BLOOD ATONEMENT - Dan Waddell
Okay so I'm a bit of a fan - which after two books is quite an achievement. It's probably a little bit to do with the basic premise of genealogy being used to solve crimes (family tree research being an investigation in its own right after all), but mostly it's because Dan Waddell really can tell a bit of a tale.
There is a serial killer theme to BLOOD ATONEMENT, although initially it's only Detective Grant Foster who sees the parallels between the death of Katie Drake, and the disappearance of her 14 year old daughter, and a case 3 years earlier. But do not let that put you off, this isn't your standard mad, bad, feral serial killer. After Foster asks genealogist Nigel Barnes to look into the family history of these girls, the reason for this killer selecting his victims is finally resolved. It's the family tree research that gives Foster the leads he needs.

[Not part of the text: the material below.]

[2.36, 7.35, 40.67], [5.98, 8.23, 40.36], [3.75, 8.89, 39.51], [4.65, 5.01, 38.41], [5.17, 7.31, 38.4], [2.47, 7.29, 36.36], [5.97, 8.06, 36.33], [3.8, 8.86, 35.28], [4.63, 5.02, 34.24], [5.21, 7.3, 34.21], [2.51, 7.3, 32.22], [6.02, 8.03, 32.14], [3.88, 8.83, 31.09], [1.71, 8.08, 30.18], [5.27, 7.27, 30.0], [2.21, 13.41, 40.67], [5.83, 14.29, 40.36], [3.6, 14.95, 39.51], [4.5, 11.06, 38.41], [5.03, 13.37, 38.4], [2.32, 13.35, 36.36], [5.83, 14.11, 36.33], [3.65, 14.91, 35.28], [4.48, 11.08, 34.24], [5.06, 13.36, 34.21], [2.35, 13.34, 32.19], [5.82, 14.07, 32.12], [3.67, 14.9, 31.03], [7.27, 14.01, 30.11], [5.09, 13.34, 29.99], [5.16, 10.38, 40.67], [3.04, 11.26, 40.36], [6.55, 11.92, 39.51], [1.7, 8.04, 38.41], [2.23, 10.34, 38.4], [5.27, 10.32, 36.36], [3.03, 11.08, 36.33], [6.6, 11.88, 35.28], [1.67, 8.06, 34.25], [2.27, 10.34, 34.2], [5.32, 10.3, 32.2], [3.11, 11.09, 32.12], [6.66, 11.86, 31.11], [4.56, 11.06, 30.07], [2.35, 10.35, 29.96], [2.51, 1.3, 40.67], [0.39, 2.18, 40.36], [3.9, 2.84, 39.51], [7.3, 14.09, 38.41], [5.32, 1.26, 38.4], [2.62, 1.24, 36.36], [0.38, 2.0, 36.33], [3.95, 2.8, 35.28], [7.26, 14.11, 34.23], [5.35, 1.25, 34.2], [2.6, 1.24, 32.12], [0.38, 1.98, 32.09], [3.94, 2.76, 31.05], [1.7, 2.09, 30.03], [5.32, 1.1, 29.85]], "largest_force_eV_per_A": 0.052}, "notes_on_the_results": {"warnings": ["Alone, the slab of InF₃ has states deep in its gap, as a face that isn't fully reconstructed does. Its bare levels, the dipole and the work may therefore be far from a real surface's, and so may the line-up where the crystals hardly bond.", "The Fermi level has reached r²SCAN's own conduction band, whose carriers hold it back, so the barriers are less sure. The edges are read just behind the relaxed atoms.", "The joined cell has rearranged, moving an atom of F in InF₃ by 2.0 Å, and another search could end elsewhere.", "Alone, the slab of InF₃ has rearranged, moving an atom of F by 2.1 Å. Its bare levels are that slab's, and the work is measured against it.", "The calculated cell of InF₃ differs in shape from its measured one by over 5%, so the fit and the strains may not be the real crystal's."]}, "run_times": ["structure search with the learned potential PET-MAD and D3 (203 atoms): 594 s on 16 vCPUs (AMD EPYC).", "r²SCAN+rVV10 potentials and edges of a bulk crystal in our DFT code (8 atoms): 10 s on 16 vCPUs (AMD EPYC).", "HSE06 band edges of a bulk crystal in our DFT code (8 atoms): 8 s on 16 vCPUs (Intel Xeon).", "r²SCAN+rVV10 relaxation of a slab in our DFT code, 3 runs (75 to 203 atoms): 329 to 864 s each on 16 vCPUs (Intel Xeon).", "r²SCAN+rVV10 single point of a slab in our DFT code, 3 runs (75 to 203 atoms): 177 to 1,030 s each on 16 vCPUs (Intel Xeon)."]}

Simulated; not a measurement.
{"material": "ZrZn₂ on Si(001)", "family": "metallic compounds on silicon and germanium", "design": {"semiconductor": "Si", "face": "(001)", "contact": "ZrZn2"}, "name": "ZrZn₂ on Si(001)", "semiconductor": "Si", "semiconductor_face": "(001)", "contact": "ZrZn2", "contact_structure": "relaxed from COD 1540924", "contact_space_group": "Fd-3m", "spin": "none, so any magnetic order is left out", "terminating_element": null, "segregated_element": null, "method": "Periodic cells of alternating semiconductor and contact, each with two interfaces and its own orientation of the contact, which takes the strain. The learned potential PET-MAD chose each cell's endings and arrangement. Our DFT code then relaxed all but the semiconductor's middle in r²SCAN (PAW, 480 eV). A barrier joins r²SCAN's Fermi level to the bulk's HSE06 band edges through the electrostatic potential in that middle, with spin–orbit coupling in the valence edge. It and the interface energy are means of the cell's two interfaces. The interface energy is against the bulk semiconductor and the strained contact, whose strain energy is the learned potential's, at the chemical potentials given, which are in the middle of any range that is left free, and against the pure element for any added atoms. That with no reservoir has each cell at the potentials that favour it least, of those that the two crystals allow. A relaxation has settled once its forces are under 0.12 eV/Å and the next step promises under 0.03 eV, or once they are under 0.35 eV/Å and two steps have gained under 0.03 eV.", "check_against_measurements": {"summary": "This method failed its comparison with measurements on such contacts. Against published barriers of 12 compound contacts on Si and Ge, half of them sputtered nitrides and most with one reading, it was 0.30 eV off (root mean square). The difference between two contacts was 0.36 eV off, which is worse than the 0.26 eV of predicting none, and had the right sign in only 7 of 18 pairs that differ by 0.2 eV or more. Three of the nitrides, including the worst miss, had an amorphous layer at the interface, which the calculation lacks, but it fails without them too. SiGe and interface energies are unchecked. So these values are this method's, and aren't known to be a real contact's.", "properties": {}}, "notes": ["every interface is clean and at 0 K; the search lets the outer 3 to 4 Å of each crystal mix, which for a reactive metal can take up most or all of the contact, as that may be only 11 Å thick", "the search is short and can miss the lowest arrangement, and the barriers have no image lowering or band bending", "the k-mesh is shifted to leave out the zone's centre, so states at a band's very edge aren't sampled; a negative barrier means that the Fermi level lies in the band, and its size is rough", "VASP supplied the band edges' small steps from the k-mesh to the true extrema, and the spin–orbit shift"], "caution": "Some of these results are doubtful; see the notes after them.", "electron_barrier_eV": 0.28, "hole_barrier_eV": 0.83, "hse06_band_gap_eV": 1.12, "interface_energy_J_per_m2": 0.17, "interface_energy_with_no_reservoir_J_per_m2": 0.55, "values_are": "means over the cells", "cells_without_a_result": 0, "barrier_standard_error_eV": 0.14, "barrier_standard_error_is": "from these cells' scatter", "chemical_potentials_against_the_elements_eV": {"Si": 0.0, "Zr": -0.5, "Zn": -0.25}, "cells": [{"contact_face": "(111)", "contact_strains_percent": [4.8, 0.8], "area_angstrom2": 74.0, "formula": "Si83Zn36Zr24", "electron_barrier_eV": 0.4, "hole_barrier_eV": 0.72, "interface_energy_J_per_m2": 0.18, "rough_electron_barriers_at_the_semiconductors_upper_and_lower_faces_from_the_field_in_its_middle_eV": [0.33, 0.47], "depth_of_the_deepest_atom_whose_bonding_differs_from_the_bulks_angstrom": 4.1, "k_mesh": [6, 2, 1], "largest_force_eV_per_angstrom": 0.074, "relaxation_settled": true, "thickest_mixed_layer_angstrom": 1.2, "contact_atoms": 60, "contact_atoms_over_3.6_angstrom_from_the_semiconductors": 34, "structure_from_the_learned_potential": {"lattice_angstrom": [[3.846, 3.846, 0.0], [-11.539, 7.693, 0.0], [4.953, -2.772, 35.65]], "species": ["Zr", "Zr", "Zr", "Zn", "Zn", "Zn", "Zn", "Zn", "Zn", "Zn", "Zn", "Zn", "Si", "Si", "Zr", "Si", "Si", "Zr", "Zr", "Zr", "Si", "Zr", "Si", "Si", "Si", "Si", "Si", "Si", "Si", "Si", "Si", "Si", "Si", "Si", "Si", "Si", "Si", "Si", "Si", "Si", "Si", "Si", "Si", "Si", "Si", "Si", "Si", "Si", "Si", "Si", "Si", "Si", "Si", "Si", "Si", "Si", "Si", "Si", "Si", "Si", "Si", "Si", "Si", "Si", "Si", "Si", "Si", "Si", "Si", "Si", "Si", "Si", "Si", "Si", "Si", "Si", "Si", "Si", "Si", "Si", "Si", "Si", "Si", "Si", "Si", "Si", "Si", "Si", "Si", "Si", "Si", "Si", "Si", "Zr", "Si", "Si", "Si", "Si", "Si", "Si", "Si", "Zr", "Zr", "Zr", "Zn", "Zn", "Zn", "Zr", "Zr", "Zr", "Zn", "Zn", "Zn", "Zn", "Zn", "Zn", "Zn", "Zn", "Zn", "Zr", "Zr", "Zr", "Zn", "Zn", "Zn", "Zr", "Zr", "Zr", "Zn", "Zn", "Zn", "Zn", "Zn", "Zn", "Zn", "Zn", "Zn", "Zr", "Zr", "Zr", "Zn", "Zn", "Zn"], "cartesian_positions_angstrom": [[-5.338, 3.673, -14.332], [-0.283, 2.448, -14.11], [-6.643, 8.741, -14.052], [-3.903, 8.057, -12.902], [-2.902, 3.049, -12.888], [-0.926, 5.056, -12.884], [1.602, 4.362, -12.85], [-8.687, 6.749, -12.826], [-5.858, 6.167, -12.809], [-11.113, 7.693, -12.84], [-9.13, 9.414, -12.811], [-3.427, 5.581, -12.652], [-7.093, 9.69, -11.334], [0.484, 2.014, -11.361], [-5.353, 3.639, -11.024], [0.484, 5.515, -10.771], [-7.159, 5.868, -10.673], [-5.312, 7.891, -10.453], [-1.498, 3.638, -10.375], [-9.058, 7.902, -10.22], [-3.477, 5.663, -10.144], [2.589, 3.781, -10.153], [-6.82, 9.662, -8.95], [0.768, 1.958, -8.955], [-5.49, 5.682, -8.844], [-1.125, 5.818, -8.67], [-2.553, 1.906, -8.465], [-9.735, 7.706, -7.595], [-5.798, 7.745, -7.595], [1.871, 3.718, -7.456], [-1.878, 7.68, -7.44], [-1.888, 3.91, -7.437], [3.818, 3.84, -6.123], [-3.877, 7.701, -6.165], [-7.745, 7.679, -6.192], [-0.002, 3.822, -6.075], [-3.819, 3.885, -6.094], [0.0, 1.923, -4.76], [-7.693, 5.77, -4.76], [-7.693, 9.616, -4.76], [0.0, 5.77, -4.76], [-3.846, 5.77, -4.76], [-5.77, 9.616, -3.4], [-1.923, 5.77, -3.4], [-5.77, 5.77, -3.4], [1.923, 1.923, -3.4], [-1.923, 1.923, -3.4], [-9.616, 7.693, -2.04], [-1.923, 7.693, -2.04], [-5.77, 7.693, -2.04], [1.923, 3.846, -2.04], [-1.923, 3.846, -2.04], [-3.846, 7.693, -0.68], [0.0, 3.846, -0.68], [-3.846, 3.846, -0.68], [-7.693, 7.693, -0.68], [3.846, 3.846, -0.68], [-7.693, 5.77, 0.68], [0.0, 5.77, 0.68], [-3.846, 5.77, 0.68], [-7.693, 9.616, 0.68], [0.0, 1.923, 0.68], [-1.923, 5.77, 2.04], [1.923, 1.923, 2.04], [-1.923, 1.923, 2.04], [-5.77, 5.77, 2.04], [-5.77, 9.616, 2.04], [-1.923, 7.693, 3.4], [1.923, 3.846, 3.4], [-1.923, 3.846, 3.4], [-5.77,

It's a real testament to the writing of Waddell that makes the idea of a consultant genealogist perfectly acceptable, it's the methodology in researching the past that makes for some of the real standouts of BLOOD ATONEMENT.
Whilst BLOOD ATONEMENT (and the earlier book THE BLOOD DETECTIVE) are effectively police procedurals, it's undoubtedly the spin of genealogy that creates the interest in these books. Having said that, at no stage does it seem like a trick or shtick or anything designed to make the books that little bit different. Instead the use of Nigel's skills seems seamless, makes sense.
Someone killed Katie Drake, a single mother living in Queen's Park, and abducted her 14-year-old daughter. Detective Grant Foster sees chilling parallels with the disappearance of a teenager 3 years earlier. He calls on genealogist Nigel to piece together the links between the families of the two girls. The trail leads Nigel back to 1890.